Re: HTML and XML from Julian Reschke on 2009-02-16 (www-tag@w3.org from February 2009)

From: Julian Reschke <julian.reschke@gmx.de>
Date: Mon, 16 Feb 2009 21:54:31 +0100
To: Bijan Parsia <bparsia@cs.man.ac.uk>
CC: Bijan Parsia <bparsia@cs.manchester.ac.uk>, www-tag@w3.org
Message-ID: <4999D287.8010803@gmx.de>

Bijan Parsia wrote:
>> The procedure is to run the XML through an XML parser. How to invoke 
>> that parser is platform-specific.
> 
> I feel confident that if those are your instructions, that will not be 
> sufficient.

These are not instructions. And I'm not supposed to come up with them.

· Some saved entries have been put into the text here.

First-principles data

crystal	functional	remark	result
glassy Si₂₄Al₁₃.₄Ca₂O₄₁.₈N₁₈.₈	r2SCAN with HSE06's shift	a learned potential made the glass	calculated Tauc bandgap Eg 5.42 eV; real part of the refractive index at 633 nm 1.725
melt-quenched amorphous Ni-Y-W (23 at.% Y and 10 at.% W, balance Ni)	r2SCAN meta-GGA	a learned potential made the glass	volumetric mass density 8.573 g cm⁻³; mean coordination number (MCN) 11.6; average bond length 2.737 Å; E_form -0.129 eV atom⁻¹
glassy HZO (Zr:Hf = 95:5)	r2SCAN meta-GGA	a learned potential made the glass	DC dielectric constant 23.5
glassy Al-Zr-O (cation ratio Al:Zr = 77:23)	r2SCAN+rVV10	a learned potential made the glass	volumetric mass density 3.865 g cm⁻³; E 151 GPa; average cation coordination number 5.07; average bond length 1.904 Å; E_form -3.33 eV atom⁻¹
glassy Te-Ge-Sb (32 at.% Ge and 10 at.% Sb, balance Te)	r2SCAN with HSE06's shift	a learned potential made the glass; this method failed a lab check: Tauc gap, between like materials	calculated Tauc bandgap Eg 0.488 eV
amorphous Sb43Se57	r2SCAN with HSE06's shift	a learned potential made the glass	real part of the refractive index at 1550 nm 3.543
glassy Te-Se-Ge-S (20 at.% Se, 17 at.% Ge and 9 at.% S, balance Te)	r2SCAN with HSE06's shift	a learned potential made the glass; this method failed a lab check: Tauc gap, between like materials	calculated Tauc bandgap Eg 0.804 eV
amorphous As25Ge11Ga5Te59	r2SCAN+rVV10	a learned potential made the glass	volumetric mass density 5.331 g cm⁻³; E 21.4 GPa; mean coordination number (MCN) 2.68; average bond length 2.644 Å; E_form 0.0422 eV atom⁻¹
glassy ITO (In:Sn = 89:11)	r2SCAN meta-GGA	a learned potential made the glass	DC dielectric constant 15.6
glassy Al-Nb-O (cation ratio Al:Nb = 61:39)	r2SCAN meta-GGA	a learned potential made the glass	DC dielectric constant 13.4
glassy Hf₃₃.₇La₃.₇O₄₁.₉N₂₀.₇	r2SCAN+rVV10	a learned potential made the glass	volumetric mass density 9.591 g cm⁻³; E 146 GPa; average cation coordination number 6.10; average bond length 2.176 Å; E_form -3.03 eV atom⁻¹
glassy Si₂₆.₃Ca₈.₄Y₅.₂O₄₂.₇N₁₇.₄	r2SCAN with HSE06's shift	a learned potential made the glass	calculated Tauc bandgap Eg 4.92 eV; real part of the refractive index at 633 nm 1.774
glassy As-S-Se-Sb (26 at.% S, 24 at.% Se and 20 at.% Sb, balance As)	r2SCAN meta-GGA	a learned potential made the glass	DC dielectric constant 16.6
glassy Se-Ge-Sb (11 at.% Ge and 8 at.% Sb, balance Se)	r2SCAN+rVV10	a learned potential made the glass	volumetric mass density 4.436 g cm⁻³; E 14.1 GPa; mean coordination number (MCN) 2.31; average bond length 2.426 Å; E_form -0.0665 eV atom⁻¹
glassy Si-Na-O (cation ratio Si:Na = 66:34)	r2SCAN+rVV10	a learned potential made the glass	volumetric mass density 2.347 g cm⁻³; E 52.5 GPa; average cation coordination number 4.35; average bond length 1.948 Å; E_form -2.80 eV atom⁻¹
amorphous In54Ga25Al21 oxide	r2SCAN meta-GGA	a learned potential made the glass	DC dielectric constant 13.4
glassy (B₀.₆₅Al₀.₃₅)₂O₃	r2SCAN with HSE06's shift	a learned potential made the glass	calculated Tauc bandgap Eg 6.99 eV; real part of the refractive index at 633 nm 1.518
amorphous Hf65Mg27Sr8 oxynitride with 6% N	r2SCAN+rVV10	a learned potential made the glass	volumetric mass density 7.711 g cm⁻³; E 128 GPa; average cation coordination number 5.88; average bond length 2.137 Å; E_form -3.39 eV atom⁻¹
amorphous Ge18S58Se24	r2SCAN+rVV10	a learned potential made the glass	volumetric mass density 2.976 g cm⁻³; E 11.8 GPa; mean coordination number (MCN) 2.36; average bond length 2.231 Å; E_form -0.0993 eV atom⁻¹
glassy SiN₀.₆₃₉ (mass density 2.618 g cm⁻³)	r2SCAN meta-GGA	a learned potential made the glass	DC dielectric constant 12.9
glassy Sn-Zr-In-Zn-O (cation ratio Sn:Zr:In:Zn = 75:11:9:5)	r2SCAN+rVV10	a learned potential made the glass	volumetric mass density 6.393 g cm⁻³; E 134 GPa; average cation coordination number 5.89; average bond length 2.081 Å; E_form -1.95 eV atom⁻¹
glassy Ta-La-O (cation ratio Ta:La = 89:11)	r2SCAN with HSE06's shift	a learned potential made the glass	calculated Tauc bandgap Eg 4.71 eV; real part of the refractive index at 633 nm 2.066
glassy Te-Ge (39 at.% Ge, balance Te)	r2SCAN with HSE06's shift	a learned potential made the glass; this method failed a lab check: Tauc gap, between like materials	calculated Tauc bandgap Eg 0.399 eV
glassy (Hf₀.₆Ti₀.₄)O₂	r2SCAN+rVV10	a learned potential made the glass	volumetric mass density 7.339 g cm⁻³; E 138 GPa; average cation coordination number 6.11; average bond length 2.041 Å; E_form -3.56 eV atom⁻¹
glassy Te-Ge-Se-Sn (28 at.% Ge, 21 at.% Se and 6 at.% Sn, balance Te)	r2SCAN with HSE06's shift	a learned potential made the glass; this method failed a lab check: Tauc gap, between like materials	calculated Tauc bandgap Eg 0.596 eV
glassy Se-As-Ge (22 at.% As and 15 at.% Ge, balance Se)	HSE06 hybrid DFT	a learned potential made the glass	calculated bandgap energy with band tails omitted 2.37 eV
glassy Hf-Si-Ta-O (cation ratio Hf:Si:Ta = 84:11:5)	r2SCAN with HSE06's shift	a learned potential made the glass	calculated Tauc bandgap Eg 5.34 eV; real part of the refractive index at 633 nm 2.035
amorphous As19Te81	HSE06 hybrid DFT	a learned potential made the glass	calculated bandgap energy with band tails omitted 1.21 eV
glassy Ta-Al-Te-O (cation ratio Ta:Al:Te = 61:30:9)	r2SCAN+rVV10	a learned potential made the glass	volumetric mass density 6.279 g cm⁻³; E 89.9 GPa; average cation coordination number 5.13; average bond length 1.917 Å; E_form -2.90 eV atom⁻¹
amorphous Al52Zr31Si17 oxide	r2SCAN meta-GGA	a learned potential made the glass	DC dielectric constant 11.0
glassy Si-La-Ta-O (cation ratio Si:La:Ta = 43:35:22)	HSE06 hybrid DFT	a learned potential made the glass	calculated band gap (tail states included) 5.36 eV
glassy Ba-Ti-Hf-Si-O (cation ratio Ba:Ti:Hf:Si = 37:31:19:13)	r2SCAN meta-GGA	a learned potential made the glass	DC dielectric constant 13.9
LAK on r2SCAN geometries predicts that an In atom (neighbours O at 2.00, 2.18, 2.21 and 2.22 Å; nearest metal In at 3.03 Å; 2.19 Å from the defect) with the most spin in its sphere at an O vacancy (charge +1; the missing O was bonded to 2 In and 2 Zn; nearest metals In at 2.2 Å, Zn at 2.4 Å, In at 2.5 Å, Zn at 2.6 Å and Ga at 3.7 Å) in InGaZnO₄ in a low-density amorphous state at 5.24 g/cm³ (remark: a learned potential made the glass; this form is never the stable one in HSE06) has a s-like net spin within the atom's PAW radius of 0.079 electrons, an on-site p spin magnetisation within the PAW radius of 0.056 electrons and a d component of the site-projected spin magnetisation (PAW sphere) of 0.002 electrons. HSE06 on r2SCAN geometries gives a Zn atom (neighbours O at 1.88, 1.90 and 2.08 Å; H at 1.76 Å; nearest metal Zn at 2.69 Å; 1.76 Å from the defect) at an O vacancy holding two H (charge +1; as two H on metals; the missing O was bonded to 4 Zn; nearest metals Zn at 1.8 Å, Zn at 2.1 Å, Zn at 2.5 Å, Zn at 2.8 Å and Ga at 3.4 Å) in amorphous In-Ga-Zn-O (In:Ga:Zn = 1:3:6) (remark: a learned potential made the glass; the structure isn't a minimum in HSE06; this form is never the stable one in HSE06) a s-like net spin within the atom's PAW radius of -0.007 electrons, an on-site p spin magnetisation within the PAW radius of 0.007 electrons and a d component of the site-projected spin magnetisation (PAW sphere) of 0.031 electrons. LAK on r2SCAN geometries gives a Ga atom (neighbours O at 1.85, 1.87, 1.91 and 1.94 Å; nearest metal Ga at 2.66 Å; 2.3 Å from the defect) at an O vacancy holding one H (charge 0; as H on metal; the missing O was bonded to 2 Ga and 2 Zn; nearest metals Zn at 1.8 Å, Ga at 1.9 Å, Zn at 2.2 Å, Ga at 2.3 Å and Ga at 3.2 Å) in amorphous Ga-Zn oxide (Ga:Zn = 5:1) (remark: a learned potential made the glass; this form is never the stable one in HSE06) a s-like net spin within the atom's PAW radius of 0.022 electrons, an on-site p spin magnetisation within the PAW radius of 0.055 electrons and a d component of the site-projected spin magnetisation (PAW sphere) of 0.023 electrons. HSE06 on r2SCAN geometries gives a Zn atom (neighbours O at 1.89, 2.04 and 2.09 Å; nearest metal Zn at 2.56 Å; 2.07 Å from the defect) at an O vacancy (charge +1; the missing O was bonded to 1 In, 1 Ga and 2 Zn; nearest metals Zn at 1.8 Å, Zn at 2.1 Å, In at 2.1 Å, Ga at 2.4 Å and Zn at 3.5 Å) in amorphous In-Ga-Zn oxide (In:Ga:Zn = 1:1:2) (remark: a learned potential made the glass; it may ionize in a larger cell; this form is never the stable one in HSE06) a s-like net spin within the atom's PAW radius of 0.049 electrons, an on-site p spin magnetisation within the PAW radius of 0.050 electrons and a d component of the site-projected spin magnetisation (PAW sphere) of 0.012 electrons. LAK on r2SCAN geometries gives a Ga atom (neighbours O at 1.91, 1.91, 1.95, 2.00 and 2.08 Å; nearest metal Zn at 2.89 Å; 4.31 Å from the defect) at an O vacancy (charge +1; the missing O was bonded to 2 Ga and 1 Zn; nearest metals Ga at 1.7 Å, Ga at 1.8 Å, Zn at 2.2 Å, Zn at 3.0 Å and Ga at 3.0 Å) in amorphous Ga-Zn oxide (Ga:Zn = 2:1) (remark: a learned potential made the glass; this form is never the stable one in HSE06) a s-like net spin within the atom's PAW radius of 0.005 electrons, an on-site p spin magnetisation within the PAW radius of 0.005 electrons and a d component of the site-projected spin magnetisation (PAW sphere) of 0.001 electrons. DFT-r2SCAN gives an In atom (neighbours O at 2.06, 2.09, 2.10, 2.13, 2.30 and 2.62 Å; nearest metal Ga at 2.95 Å; 4.78 Å from the defect) at an O vacancy (charge +1; the missing O was bonded to 1 In, 2 Ga and 1 Zn; nearest metals Ga at 1.8 Å, In at 1.9 Å, Ga at 2.1 Å, Zn at 2.5 Å and Zn at 3.5 Å) in amorphous In-Ga-Zn-O (In:Ga:Zn = 1:2:1) (remark: a learned potential made the glass; this form is never the stable one in HSE06) a s-like net spin within the atom's PAW radius of 0.001 electrons, an on-site p spin magnetisation within the PAW radius of 0.001 electrons and a d component of the site-projected spin magnetisation (PAW sphere) of 0.000 electrons. LAK on r2SCAN geometries gives a Ga atom (neighbours O at 1.81, 1.82 and 1.90 Å; nearest metal Zn at 2.72 Å; 1.73 Å from the defect) with the most spin in its sphere at an O vacancy holding one H (charge 0; as H on metal; the missing O was bonded to 2 Ga and 2 Zn; nearest metals Ga at 1.6 Å, Ga at 1.7 Å, Zn at 2.1 Å, Zn at 2.4 Å and Zn at 2.9 Å) in amorphous Ga-Zn oxide (Ga:Zn = 1:1) (remark: a learned potential made the glass; this form is never the stable one in HSE06) a s-like net spin within the atom's PAW radius of 0.041 electrons, an on-site p spin magnetisation within the PAW radius of 0.053 electrons and a d component of the site-projected spin magnetisation (PAW sphere) of 0.012 electrons.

>> I only mentioned IE because that's something available to something 
>> like 90% of the users, out of the box.
> 
> I think you're off track. The question was, as I understood it, was of 
> the basic usability of XML such that it is warranted to required and 
> expect producers to produce only well-formed XML.
> 
> It's pretty clearly, from our discussion alone, not at all obvious that 
> XML is remotely usable for broad swaths of the population. It's unclear, 
> of course, whether heroic parsing would help. But I've presented a real 
> case where it would have.

Could you please define "population"? The full population? Software 
developers?

I'll be the first one to agree that XML is not something for everybody, 
but I thought we were talking about CS students?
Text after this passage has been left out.